I’ve been thinking a lot about candlestick patterns lately but grew tired of trying to generate ideas and instead decided to mine for them. I must confess I didn’t expect much from such a simplistic approach, so I was pleasantly surprised to see it working well. Unfortunately I wasn’t able to discover any short set-ups. The general bias of equity markets toward the upside makes it difficult to find enough instances of patterns that are followed by negative returns.

The idea is to mine past data for similar 3 day patterns, and then use that information to make trading decisions. There are several choices we must make:

  • The size of the lookback window. I use an expanding window that starts at 2000 days.
  • Once we find similar patterns, how do we choose which ones to use?
  • How do we measure the similarity between the patterns?

To fully describe a three day candlestick pattern we need 11 numbers. The close-to-close percentage change from day 1 to day 2, and from day 2 to day 3, as well as the positions of the open, high, and low relative to the close for each day.

To measure the degree of similarity between any two 3-day patterns, I tried both the sum of absolute differences and the sum of the squared differences between those 11 numbers; the results were quite similar.

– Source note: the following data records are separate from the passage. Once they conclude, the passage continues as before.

| formula | symmetry | method | result | lab value |
|---|---|---|---|---|
| CuPdSe$_2$Cl | Pnma, no. 62 | hybrid DFT (HSE06) | calculated band gap 1.32 eV | - |
| MgAl$_2$S$_4$ | Imma, no. 74 | DFT-PBEsol | density 2.66 g/cm³; energy above competing phases 43 meV/atom | - |
| InSb2O6 | P-31m | r2SCAN+rVV10 | spin polarisation of the current, negative for the minority spin 0.00 %; root-mean-square Fermi velocity 6.11 10⁵ m/s; lowest plasma frequency of any direction 2.08 eV; resistivity times mean free path 32.3 10⁻¹⁶ Ω m²; resistivity times mean free path, along the best axis 26.4 10⁻¹⁶ Ω m²; resistivity times mean free path, along the worst axis 58.1 10⁻¹⁶ Ω m² | - |
| Ta3C2S2 | R-3m | vdW-DF3-opt2 | formation energy -0.88 eV per atom | - |
| Cu$_4$Ge$_9$O$_{20}$ | I4$_1$/a, no. 88 | r2SCAN+U | density 5.25 g/cm³; energy above competing phases 107 meV/atom | - |
| Ge$_3$P$_5$(10$\bar{1}$) surface | C2/m, no. 12 | DFT (r2SCAN) | surface energy 0.30 J/m² | - |
| TaNbO$_5$ | P$\bar{1}$, no. 2 | DFT (r2SCAN) | calculated band gap 3.30 eV | - |
| β-Cu$_3$Sb | - | DFT (r2SCAN) | formation energy 0.21 eV per atom | Cu3Sb (phase not stated): formation enthalpy -2.5 kcal/mol, or -0.0271 eV/atom (298 K) |
| NdCr$_{19}$O$_{48}$ | R3, no. 146 | r2SCAN+U | volume 15.6 Å³ per atom | - |
| CuRe$_2$O$_6$ | Immm, no. 71 | DFT (r2SCAN) | least plasma energy over polarisations 2.63 eV; ratio of the second-greatest to the greatest of the three principal plasma energies 0.46; share of sunlight that a flat surface absorbs 42 %; transmittance of daylight through a film 10 nm thick 64 %; plasmonic quality −ε1/ε2 at 633 nm 1.04; reflectance at 633 nm 59 % | - |
| ZnGeF$_6$ | R$\bar{3}$, no. 148 | hybrid DFT (HSE06) | calculated least direct gap 7.27 eV; calculated band gap with spin-orbit coupling 7.22 eV | - |
| YRuO$_4$ | P2$_1$/c, no. 14 | DFT (r2SCAN) | formation energy -2.30 eV per atom | - |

It would be interesting to try to optimize individual weights for each number, as I imagine some are more important than others.

The final step is to select a number of the closest patterns we find, and simply average their next-day returns to arrive at an expected return.

absolute difference 50 closest exp vs realized

Expected vs realized returns for SPY, 50 closest patterns by absolute difference. Numbers above the bars indicate the number of instances in each bucket.

How do we choose which patterns are “close enough” to use? Choose too few and the sample will be too small. Choose too many and you risk using irrelevant data. That’s a number that we’ll have to optimize.

histogram squared

Histogram of expected return estimates for different sample sizes.

When comparing the results we also run into another problem: the smaller the sample, the more spread out the expected return estimates will be, which means more trades will be chosen given a certain minimum limit for entry. My solution was to choose a different limit for trade entry, such that all sample sizes would generate the same number of days in the market (300 in this case). Here are the walk-forward results:

closest count tests

The trade-off between sample size and relevance is clear, and the “sweet spot” appears to be somewhere in the 50-150 range or so, for both the absolute difference and squared difference approaches. Depending on how selective you want to be, you can decrease the limit and trade off more trades for lower expected returns. For me, 30 bp is a reasonable area to aim for.

A nice little addition is to use IBS by filtering out any trades with IBS > 50%. Using squared differences, I select the 50 closest patterns. When their average next-day return is greater than 0.2%, a long position is taken. The results are predictably great:

equity curves with without IBS

squared 50 closest 0.2pct limit ibs filter results

The IBS filter removes close to 40% of days in the market yet maintains essentially the same CAGR, while also more than halving the maximum drawdown.

Let’s take a look at some of the actual patterns. Using squared differences, the 50 closest patterns, and a 0.2% limit, the last successful trade was on February 26, 2013. The expected return on that day was 0.307%. Here’s what those 3 days looked like, as well as the 5 closest historical patterns:

patterns

As you can see below, even the 50th closest pattern seems to be, based on visual inspection, rather close. The “main idea” of the pattern seems to be there:

patterns 50th closest

Here are the stats from a bunch of different equity index ETFs, using square differences, the 50 closest patterns, 0.2% expected return limit and the IBS < 0.5 filter.

ETFs square 50 closest 0.2 ibs filter results

The 0.2% limit seems to be too low for some of them, producing too many trades. Perhaps setting an appropriate limit per-instrument would be a good idea.

The obvious path forward is to also produce 2-day, 4-day, 5-day, etc. versions, perhaps with optimized distance weighting and some outlier filtering, and combine them all in a nice little ensemble to get your predictions out of. The implementation is left as an exercise for the reader.